Why did Nagy run the ball only seven times — and throw it 54 times —in a 2019 loss to the Saints?

“I know we need to run the ball more,” he said then. ‘‘I’m not an idiot.”

How did they get blown out by the Browns?

“You almost can’t even make it up — it’s that bad,” he said then.

What about the six-game losing streak that finally ended last month?

“It’s no one’s fault — other than everybody’s,” he said.

It’s been, more than anyone else’s, Nagy’s fault. Since the double-doink game, only five teams have scored fewer points than the Bears.

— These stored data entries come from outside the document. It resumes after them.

| Carriers | k | Depth (eV) | Copies | Bands |
| --- | --- | --- | --- | --- |
| holes | (0.5, 0, 0.5) | 0.000 | 1 | 1 |
| holes | (0.5, 0, 0) | 0.230 | 1 | 1 |
| electrons | (0.5, 0, 0.5) | 0.000 | 1 | 1 |
| electrons | (0, 0, 0) | 0.072 | 1 | 1 |
| electrons | (0, 0, 0) | 0.144 | 1 | 1 |

The highest valence band is 0.27 eV wide among the calculated points, and the lowest conduction band 0.42 eV.

The interpolated bands of Mn3VSb3O13 (F3) near each edge, in r²SCAN+U, along the three principal axes of that side's conductivity. Thick lines are the band at the edge, and thin ones any of the next three that come into view. The two panels have their own scales.

The band at the holes' edge, in eV from that edge, through k = (0.5, 0, 0.5):

| Distance (Å⁻¹) | Along [−1 1 0] | Along [−1 −1 2] | Along (0.74, 0.63, 0.24) |
| --- | --- | --- | --- |
| −0.24 | −0.1196 | −0.0617 | −0.0056 |
| −0.22 | −0.1056 | −0.0533 | −0.0045 |
| −0.20 | −0.0914 | −0.0450 | −0.0035 |
| −0.18 | −0.0771 | −0.0371 | −0.0027 |
| −0.16 | −0.0632 | −0.0298 | −0.0020 |
| −0.14 | −0.0499 | −0.0232 | −0.0014 |
| −0.12 | −0.0377 | −0.0173 | −0.0010 |
| −0.10 | −0.0268 | −0.0122 | −0.0007 |
| −0.08 | −0.0175 | −0.0079 | −0.0004 |
| −0.06 | −0.0100 | −0.0045 | −0.0002 |
| −0.04 | −0.0045 | −0.0020 | −0.0001 |
| −0.02 | −0.0011 | −0.0005 | 0.0000 |
| 0.00 | 0.0000 | 0.0000 | 0.0000 |
| 0.02 | −0.0011 | −0.0005 | 0.0000 |
| 0.04 | −0.0045 | −0.0020 | −0.0001 |
| 0.06 | −0.0100 | −0.0045 | −0.0002 |
| 0.08 | −0.0175 | −0.0079 | −0.0004 |
| 0.10 | −0.0268 | −0.0122 | −0.0007 |
| 0.12 | −0.0377 | −0.0173 | −0.0010 |
| 0.14 | −0.0499 | −0.0232 | −0.0014 |
| 0.16 | −0.0632 | −0.0298 | −0.0020 |
| 0.18 | −0.0771 | −0.0371 | −0.0027 |
| 0.20 | −0.0914 | −0.0450 | −0.0035 |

Running back David Montgomery has been a stabilizing force. But the Bears’ passing attack has been disjointed all year long. In Week 1, Andy Dalton threw the ball 10 or more yards in the air twice. One was incomplete, the other an interception. In Week 13, he threw four interceptions and became the first modern quarterback ever to record two tackles — both on the returns.

In Week 3, Fields was sacked nine times and hit on 15 of his 29 dropbacks. He has been sacked on 12.5% of his dropbacks, the third-highest number for any quarterback with at least 200 attempts over the last 15 years.

Nagy’s offense has been so lifeless that Nagy has fired himself as play-caller — twice — in the last 13 months.

Offensive coordinator Bill Lazor called plays for the last eight games last season, when the Bears scored 30-plus points four games in a row for the first time since 1965. With Lazor calling plays last year, the Bears scored 5.6 more points per game than they did under Nagy.

Nonetheless, Nagy took back play-calling during the offseason, only to give it back to Lazor after the Browns’ debacle.

“It’s been hard,” Nagy said when he gave up play-calling the second time. “But when I signed up for this job I knew there was going to be times that I go through this kind of stuff. And now I’m getting tested to see where I’m at with this.”

The reality would have seemed ridiculous three years ago when the Bears thrilled the league. Like his offense, Nagy hasn’t passed.